Working through the entries below, find how many lines include the string "Theory"; give only that number.

Stored items:
=== Section Start ===

Calculated properties

Formula & Symmetry & System & Theory & ΔEc relative to GaAs (HSE06) [eV] & HSE06 hole injection barrier from GaAs [eV] & HSE06 min(CBO, VBO) vs. GaAs [eV] \\
\hline
(01-15)-oriented Na2SnCl6 surface & No. 148 & against: GaAs & band alignment (HSE06, as a correction to r2SCAN+rVV10) & -0.18 & 3.21 & -0.18 \\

First-principles data

Crystal & Symmetry & Case & Theory & Result \\
\hline
CdBr2 & R-3m & sheet, 1 layer & rVV10 & ionization potential 7.31 eV \\
NbTaSi & Fmmm, no. 69 & (110) face, 8.8 Å slab & hybrid DFT (HSE06) & calculated electronic band gap 0.00 eV \\
Rh$_{3}$Ir & Pm$\bar{3}$m, no. 221 & - & r2SCAN+SOC & DOS near E$_{F}$ (about ±0.2 eV) 1.206 states/eV per atom; ⟨v$_{F}$⟩ 4.989 10⁵ m/s \\
RuY$_{7}$I$_{12}$ & R$\bar{3}$, no. 148 & $\mathrm{Sc_{Y}}$ (6-fold site), on 1 of 14 sublattice sites & SevenNet-0 (machine-learned potential) & substitution energy 0.45 eV \\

Simulation summary

AuYSCl₂ (space group Pnma, #62)
functional: DFT-r2SCAN
calculated band gap: 2.4 eV

Al₄Au₂Y₃ (space group P-62m, #189)
functional: DFT-r2SCAN
calculated band gap: 0.0 eV

LiNbO3-type InFeO₃
functional: DFT-r2SCAN
calculated band gap: 1.8 eV

CaBe2F6 (space group P2)
functional: DD-RSH-CAM
calculated band gap: 14.7 eV

CuAgCl₂ (space group P2/m, #10)
functional: r²SCAN+rVV10
calculated band gap: 0.8 eV

La3Ru4Cu2Ga9 (space group Cmmm)
functional: DFT-r2SCAN
calculated band gap: 0.0 eV

KOsWO6 (space group Ima2)
functional: r²SCAN+rVV10
calculated band gap: 0.8 eV

RbFe(O2)(S2O6) (space group P2/m)
functional: DFT-HSE06
calculated band gap: 2.4 eV

ScCoCsSe₃ (space group Cmcm, #63)
functional: DFT-HSE06
calculated band gap: 2.1 eV

CuMn₂O₆H (space group Pmn2₁, #31)
functional: r²SCAN+rVV10
calculated band gap: 0.3 eV

KGaSn2Se6 (space group P1)
functional: DD-r²SCANH with spin-orbit coupling
calculated band gap: 2.6 eV

AlCa₂AsS₂ (space group R3m, #160), start: r²SCAN
functional: GW (G0W0@r²SCAN)
calculated band gap: 2.7 eV

Eu₃CaSi₂O₈ (space group P-3m1, #164)
functional: DFT-r2SCAN
calculated band gap: 0.7 eV

Ca₂SiO₄ (space group P-3m1, #164)
functional: DD-r²SCANH
calculated band gap: 7.7 eV

NaCs₂Sb₃ (space group C2, #5)
functional: DFT-r2SCAN
calculated band gap: 1.2 eV

RbAs₂F₇ (space group C2/c, #15)
functional: DFT-r2SCAN
calculated band gap: 5.0 eV

Y₂O₃ (space group R-3c, #167)
functional: DFT-PBE
calculated band gap: 4.5 eV
measured: Y2O3 (Ia-3): band gap = 5.6 eV (approximate)

GaZn₂CuS₄ (space group I-42m, #121)
functional: DFT-r2SCAN
calculated band gap: 1.8 eV

Rb3HgClF4 (space group P4/mmm)
functional: DFT-HSE06
calculated band gap: 3.9 eV

H3PO2Cl (space group P1)
functional: r²SCAN+D4
calculated band gap: 4.7 eV

vacancy-ordered double perovskite SnCs₂I₆
functional: r²SCAN+rVV10
calculated band gap: 0.3 eV

rhombohedral CsGeI₃
functional: DFT-HSE06
calculated band gap: 1.1 eV
measured: band gap = 1.6 eV

SbSiTe₃ (space group R-3, #148)
functional: DFT-HSE06
calculated band gap: 0.9 eV
measured: band gap = 0.6 eV (powder, optical absorption edge)

In₂CaP₂ (space group P6₃/mmc, #194)
functional: r²SCAN+rVV10
calculated band gap: 0.9 eV

FeSrO₂F (space group P4/mmm, #123)
functional: r²SCAN+U
calculated band gap: 2.0 eV

Th₂Y₂GeTe₅ (space group P2/m, #10)
functional: DFT-HSE06
calculated band gap: 0.5 eV

CaSrLi₂H₆ (space group Fm-3m, #225)
functional: DFT-HSE06
calculated band gap: 2.5 eV

CoKO₂ (space group P4₁2₁2, #92)
functional: r²SCAN+U
calculated band gap: 1.5 eV

Rb4V2O7 (space group C2/m)
functional: DFT-HSE06
calculated band gap: 5.2 eV

Al₂BaTe₄ (space group I422, #97)
functional: DD-r²SCANH with spin-orbit coupling
calculated band gap: 2.5 eV

RhOF (space group P4₂/m, #84)
functional: DD-r²SCANH with spin-orbit coupling
calculated band gap: 1.4 eV

Ca₂CO₂F₄ (space group Cmc2₁, #36)
functional: DFT-PBE
calculated band gap: 5.7 eV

=== Section End ===

RESPONSE AREA — 2